• Musa Manzi
  • Wits University
  • South Africa
Abstract

South Africa hosts some of the world’s richest ore bodies, the gold-bearing conglomerates of the Witwatersrand Basin. These ore bodies extend to depths exceeding 3.5 km, the greatest mining depths in the world by far. The deep mines are also characterized by high-stress levels that give rise to intensive mining-induced fracturing within the rock mass, resulting into rockbursting. Rockbursts have remained one of the most serious and least understood problems facing deep mining operations. In this paper we demonstrate how the reflection seismic method has been successfully used to explore some of the world’s largest gold deposits and map the gross structural architecture that controlled the formation of these ore bodies and support mine planning, and improve safety. We further demonstrate how reflection seismics can be combined with source parameters of mining-induced earthquakes to improve mine safety. We analysed more than 2000 seismic events (main events and aftershocks) with local magnitudes between -3.0 and 3.0 that caused damage to the surrounding stopes in the deep underground gold mines. Superposition of large seismic events (> 1.5 ML) on the reflection seismic data suggests that sub-vertical structures (faults and dykes) are most likely to trigger seismicity. The integration of source parameters and reflection-seismic defined structures indicates that mining activities may lead to a burst or a slip on pre-existing geological structures.
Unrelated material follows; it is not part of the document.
These calculated values have been blurred a little, so none is exact

formula	space group	system	method	remark	kinetic barrier to long-range diffusion (in all three dimensions) [eV]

We argue that the integration of reflection seismics with mine seismology may increase mine safety and make it possible to explore and mine successfully at depths exceeding 3.5 km.

About the speaker

Manzi holds a BSc degree (2007) in physics and maths, BSc honours degree (2008) and PhD degree (2013) in geophysics (all from the University of the Witwatersrand). After completing his PhD, he joined Wits University where he currently holds a geophysics-lectureship position in the School of Geosciences and director of the Seismci Reaserach Centre.